You could see it in the team's intensity level late in the game. The Raptors totally fed off the electric energy that was ricocheting off the arena walls. Perhaps the player that benefited the most from the excitement was Jarrett Jack. The steady point guard totaled a season high in points in the most passionate manner possible. From there, the entire team got in on the act, evident both on the court and on the bench.

In the last game, Bosh carried us. Tonight, it was you, us, Raptors Nation that proved to be the difference maker.

***Other Notes***

- I've criticized Triano a couple of times for his questionable coaching in the last few games. But tonight, he managed to win us over with his zone defense. He knew when to use it, and when to go back to man D at the perfect times.
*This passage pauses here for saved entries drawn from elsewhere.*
Pd 4.135 3.291 8.513
Pd 1.596 4.367 8.684
Pd 1.596 7.114 8.684
Pt 0.383 1.913 9.665
Pd 6.425 4.408 9.826
Pd 6.425 7.072 9.826
Pt 3.779 5.74 10.025
B 0.753 0 10.473
B 4.546 0 10.473
B 0.753 3.827 10.473
B 4.546 3.827 10.473
Pt 5.314 1.913 10.921
Pd 2.667 0.591 11.101
Pd 2.666 3.248 11.115
Pt 1.115 5.739 11.267
Pd 7.499 0.56 12.285
Pd 7.47 3.248 12.268
Pd 4.962 4.417 12.457
Pd 4.987 7.073 12.452
Pt 3.814 1.911 13.4
Pd 2.242 7.092 13.531
Pd 2.167 4.368 13.551
Pt 7.096 5.707 13.82
B 4.189 0.051 14.269
B 0.296 3.793 14.282
B 4.127 3.785 14.251
B 0.359 7.598 14.264
Pt 1.118 1.881 14.665
Pd 6.009 3.18 14.93
Pd 6.102 0.531 14.981
Pt 4.317 5.748 15.06
Pd 3.333 0.623 15.993
Pd 3.248 3.31 16.017
Pd 0.914 7.008 16.12
Pd 0.672 4.296 16.192
S 2.719 5.565 16.806

A (101) slab with S added as an adsorbate (12 B, 24 Pd, 12 Pt and 1 S atoms), relaxed in r2SCAN with the first 25 atoms held:
49
Lattice="7.5873 0 0 0 7.6535 0 0 0 24.607" pbc="T T F"
Pd 3.013 4.426 6.118
Pd 3.013 7.054 6.118
Pt 4.449 1.913 6.158
B 1.135 0.028 6.629
B 1.135 3.799 6.629
B 4.979 3.872 6.622
Pt 0.381 5.74 6.588
B 4.979 7.609 6.622
Pt 1.858 1.913 7.082
Pd 6.844 0.581 7.276
Pd 6.844 3.245 7.276
Pt 5.355 5.74 7.394
Pd 4.135 0.535 8.513
Pd 4.135 3.291 8.513
Pd 1.596 4.367 8.684
Pd 1.596 7.114 8.684
Pt 0.383 1.913 9.665
Pd 6.425 4.408 9.826
Pd 6.425 7.072 9.826
Pt 3.779 5.74 10.025
B 0.753 0 10.473
B 4.546 0 10.473
B 0.753 3.827 10.473
B 4.546 3.827 10.473
Pt 5.314 1.913 10.921
Pd 2.667 0.585 11.108
Pd 2.667 3.242 11.108
Pt 1.117 5.74 11.265
Pd 7.486 0.569 12.277
Pd 7.486 3.257 12.277
Pd 4.976 4.412 12.45
Pd 4.976 7.069 12.45
Pt 3.826 1.913 13.409
Pd 2.215 4.38 13.538
Pd 2.215 7.1 13.538
Pt 7.105 5.74 13.815
B 4.164 0.046 14.261
B 0.343 3.836 14.271
B 4.164 3.78 14.261
B 0.343 7.644 14.271
Pt 1.137 1.913 14.663
Pd 6.066 0.591 14.943
Pd 6.066 3.235 14.943
Pt 4.342 5.74 15.048
Pd 3.303 0.554 16.014
Pd 3.303 3.273 16.014
Pd 0.79 4.382 16.156
Pd 0.79 7.098 16.156
S 2.746 5.74 16.784

A (101) slab with S added as an adsorbate (12 B, 24 Pd, 12 Pt and 1 S atoms), relaxed in r2SCAN with the first 25 atoms held:
49
Lattice="7.5873 0 0 0 7.6535 0 0 0 24.607" pbc="T T F"
Pd 3.013 4.426 6.118
Pd 3.013 7.054 6.118
Pt 4.449 1.913 6.158
B 1.135 0.028 6.629
B 1.135 3.799 6.629
B 4.979 3.872 6.622
Pt 0.381 5.74 6.588
B 4.979 7.609 6.622
Pt 1.858 1.913 7.082
Pd 6.844 0.581 7.276
Pd 6.844 3.245 7.276
Pt 5.355 5.74 7.394
Pd 4.135 0.535 8.513
Pd 4.135 3.291 8.513
Pd 1.596 4.367 8.684
Pd 1.596 7.114 8.684
Pt 0.383 1.913 9.665
Pd 6.425 4.408 9.826
Pd 6.425 7.072 9.826
Pt 3.779 5.74 10.025
B 0.753 0 10.473
B 4.546 0 10.473
B 0.753 3.827 10.473
B 4.546 3.827 10.473
Pt 5.314 1.913 10.921
Pd 2.667 0.623 11.061
Pd 2.664 3.269 11.131
Pt 1.125 5.731 11.268
Pd 7.57 0.52 12.318
Pd 7.501 3.226 12.293
Pd 4.963 4.438 12.433
Pd 5.06 7.112 12.432
Pt 3.782 1.921 13.4
Pd 2.39 7.059 13.455
Pd 2.15 4.363 13.601
Pt 7.131 5.644 13.761
B 4.12 3.805 14.234
B 4.313 0.1 14.257
B 0.514 7.446 14.348
B 0.306 3.79 14.437
Pt 1.19 1.762 14.548
Pd 5.979 3.048 14.806
Pd 6.25 0.413 15.043
Pt 4.552 5.751 15
Pd 1.343 6.073 15.783
Pd 3.314 0.517 15.956
Pd 3.253 3.446 16.033
Pd 0.526 3.608 16.421
S 3.299 5.783 16.956

A (101) slab with S added as an adsorbate (12 B, 24 Pd, 12 Pt and 1 S atoms), relaxed in r2SCAN with the first 25 atoms held:
49
Lattice="7.5873 0 0 0 7.6535 0 0 0 24.607" pbc="T T F"
Pd 3.013 4.426 6.118
Pd 3.013 7.054 6.118
Pt 4.449 1.913 6.158
B 1.135 0.028 6.629
B 1.135 3.799 6.629
B 4.979 3.872 6.622
Pt 0.381 5.74 6.588
B 4.979 7.609 6.622
Pt 1.858 1.913 7.082
Pd 6.844 0.581 7.276
Pd 6.844 3.245 7.276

The strategy was vital in our 4th quarter run

- Secondly, I've also talked about taking it to the rim in crunch time. Tonight, the Raps did just exactly that. Our last 3 crucial scores came on a Jack penetration drive, Belinelli not settling for a jumper and driving to the rim, and a Bosh dunk. Go hard to the rim, and either make a basket or force the refs to use their whistle.

- Lastly, Turk's still struggling with his shot, but he was a lot more effective tonight than usual. I'm sure a bunch of you guys noticed how many times both Jack and Calderon gave the ball up so Hedo could initiate the offensive sets. All Raps fans are waiting now for is his shooting slump to end. Keep working Hedo! The look on your face after that layup was priceless.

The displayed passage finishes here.